From: Earl H. Kinmonth
Date: 2012/10/01

I suspect that the call for more lawyers in Japan was based on an unthinking and simple minded comparison of bengoshi numbers with those for US lawyers (and perhaps UK solicitors) while failing to recognize that lawyers in the US and solictors in the UK perform many functions that are handled by other legal and tax professionals in Japan, things such as drawing up wills, checking property deeds, and the like. Even if the propensity to litigate was exactly the same, Japan would not need as many bengoshi because other legal and tax professionals already handle legal and tax matters not involving litigation that might well be the work of lawyers in the US or solicitors in the UK.

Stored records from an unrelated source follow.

Calculated properties

Hf2Zr2CN3 (Imm2), +2% biaxial strain in the (010) plane
functional: PBEsol
density of states within about 0.2 eV of the Fermi level: 0.271 states/eV per atom
energy relative to the unstrained cell: 17.71 meV/atom
mean in-plane stress, positive in tension: 11.58 GPa

Bi$_2$Sb$_4$Se$_6$Te$_3$, nanosheet, strained +2.4% along both in-plane axes
functional: GLLB-SC
electron effective mass: 0.12 m_e

Cr$_3$Ga$_9$C$_5$ (Amm2)
functional: PBE
lattice constant a: 3.235 Å
lattice constant b: 14.65 Å
lattice constant c: 9.867 Å

WMoN2Br2 (P-6m2)
functional: rev-vdW-DF2
density of states within about 0.2 eV of the Fermi level: 0.878 states/eV per atom

GaTaCl$_8$ (P2)
functional: PET-OMat-S+D3(BJ) (machine-learned potential)
shear modulus (Hill average): 4.29 GPa
Young's modulus (Hill average): 10.77 GPa
Poisson's ratio (Hill average): 0.254

HfTaC$_2$ (Cm), (001)-plane biaxial strain: -1%
functional: r2SCAN
lattice constant a: 10.07 Å
lattice constant b: 4.487 Å
lattice constant c: 6.456 Å
density: 13.80 g/cm³
mean distance to the nearest neighbour: 2.242 Å
shortest distance from Hf to its first shell of neighbours: 2.244 Å
lab value: unstrained Ta0.5Hf0.5C (alloy, rock salt, Fm-3m): density 13.6 g/cm³ (X-ray diffraction)

HfSiC$_2$ (P6$_3$mc)
functional: WC
calculated band gap: 0.98 eV

SnGeBi$_4$S$_8$ (C2/m)
functional: rVV10
calculated smallest direct gap: 0.582 eV

In$_2$AlAs$_2$Sb (Imm2), (010)-plane biaxial strain: +1.2%
functional: PBEsol
longest distance from Sb to its first shell of neighbours: 2.792 Å
strain normal to the (010) plane: -0.777 %

CoPtNi6 (P4/mmm)
functional: WC
magnetic moment: 0.75 μB/atom

PbTe (Fm-3m)
functional: r²SCAN+rVV10
shear modulus (Hill average): 27.48 GPa
Young's modulus (Hill average): 68.44 GPa
Poisson's ratio (Hill average): 0.245
longitudinal speed of sound in a polycrystal: 3.163 km/s
transverse speed of sound in a polycrystal: 1.838 km/s
lab value: shear modulus 21.1 GPa (rock salt, ultrasonic sound velocity), Young's modulus 58 GPa, Poisson's ratio 0.28 (300 K, ultrasonic pulse-echo), longitudinal speed of sound 2900 m/s (NaCl type), transverse speed of sound 1610 m/s (rock-salt, ultrasonic)

InAlN$_2$ (Pna2$_1$), uniaxial strain ε = +1% along [010]
functional: r2SCAN
volume: 12.8 Å³/atom

HfSiO$_4$ (P-4m2)
functional: AM05
calculated smallest direct gap: 2.129 eV

10H-ZnS, (0001)-plane biaxial strain: +0.8%
functional: HSE06@PBE
calculated smallest direct gap: 3.232 eV
lab value: unstrained ZnS (β, zincblende, F-43m): band gap 3.84 eV

PdAuPb$_4$ (I422)
functional: PBE
density of states within about 0.2 eV of the Fermi level: 0.460 states/eV per atom

Zr$_2$N$_2$O (I4/mmm)
functional: SevenNet-0 (machine-learned potential)
volume: 18.3 Å³/atom

WN (P6$_3$mc)
functional: SevenNet-l3i5 (machine-learned potential)
bulk modulus: 293 GPa
lab value: WN (P-6m2): bulk modulus 383 GPa

In$_2$Ga$_3$AlN$_6$ (P3m1), (11-20)-plane biaxial strain: -1.6%
functional: GFN1-xTB (tight binding)
energy relative to the unstrained cell: 3.868 meV/atom
mean in-plane stress, positive in tension: -2.761 GPa

WMo3STe7 (Pm), +4.5% shear strain between [010] and [001]
functional: rev-vdW-DF2
density of states within about 0.4 eV of the Fermi level: 0.347 states/eV per atom
energy relative to the unstrained cell: 3.736 meV/atom
shear stress: 1.042 GPa

InGa$_3$Te$_2$Se$_2$ (P3m1)
functional: PBEsol+D3(BJ)
calculated smallest direct gap: 0.251 eV

alpha′-Ag$_3$In (Pm-3m), uniaxial strain ε = +3% along [001]
functional: rVV10
remark: doubtful: the k-mesh, or the interpolation on it, may be too coarse
volume: 19.4 Å³/atom
lab value: unstrained Ag3In (Pm-3m): volume 17.79 Å³/atom (diffraction)

InGaP2 (P3m1)
functional: PBE
lattice constant a: 4.042 Å
lattice constant c: 6.677 Å
density: 4.334 g/cm³
mean distance to the nearest neighbour: 2.437 Å
shortest distance from P to its first shell of neighbours: 2.387 Å
longest distance from P to its first shell of neighbours: 2.580 Å

α-quartz GeO2 (P3221), +3% biaxial strain in the (0001) plane
functional: LAK
remark: doubtful
hole mass (harmonic mean over directions): 3.791 m_e

Cu2GaAlO4 (P-3m1), +2% uniaxial strain along [0001], other dimensions held
functional: r2SCAN
calculated smallest direct gap: 2.398 eV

As for civil litigation, I have not checked numbers, but there does seem to be an increase in IP (intellectual property) litigation. Judging by Nihon Keizai Shinbun articles, IP suits between Japanese companies and to an even greater extent vis a vis Korean, PRC, and ROC companies seem to be quite common.
I find this "amusing" in that when Japanese companies were charged with IP infringement by US and European firms in the 1970s and 1980s, the usual Japanese response was a cultural argument
- the Japanese had a different notion of IP or if there was a dispute it should be settled by "negotiation"
(favorable to the Japanese side) rather than litigation because Japanese had a cultural aversion to litigation (despite the historical record showing otherwise).

Could it be that what goes around comes around - that IP culture is a function of whether or not you have any worth protecting with expensive litigation?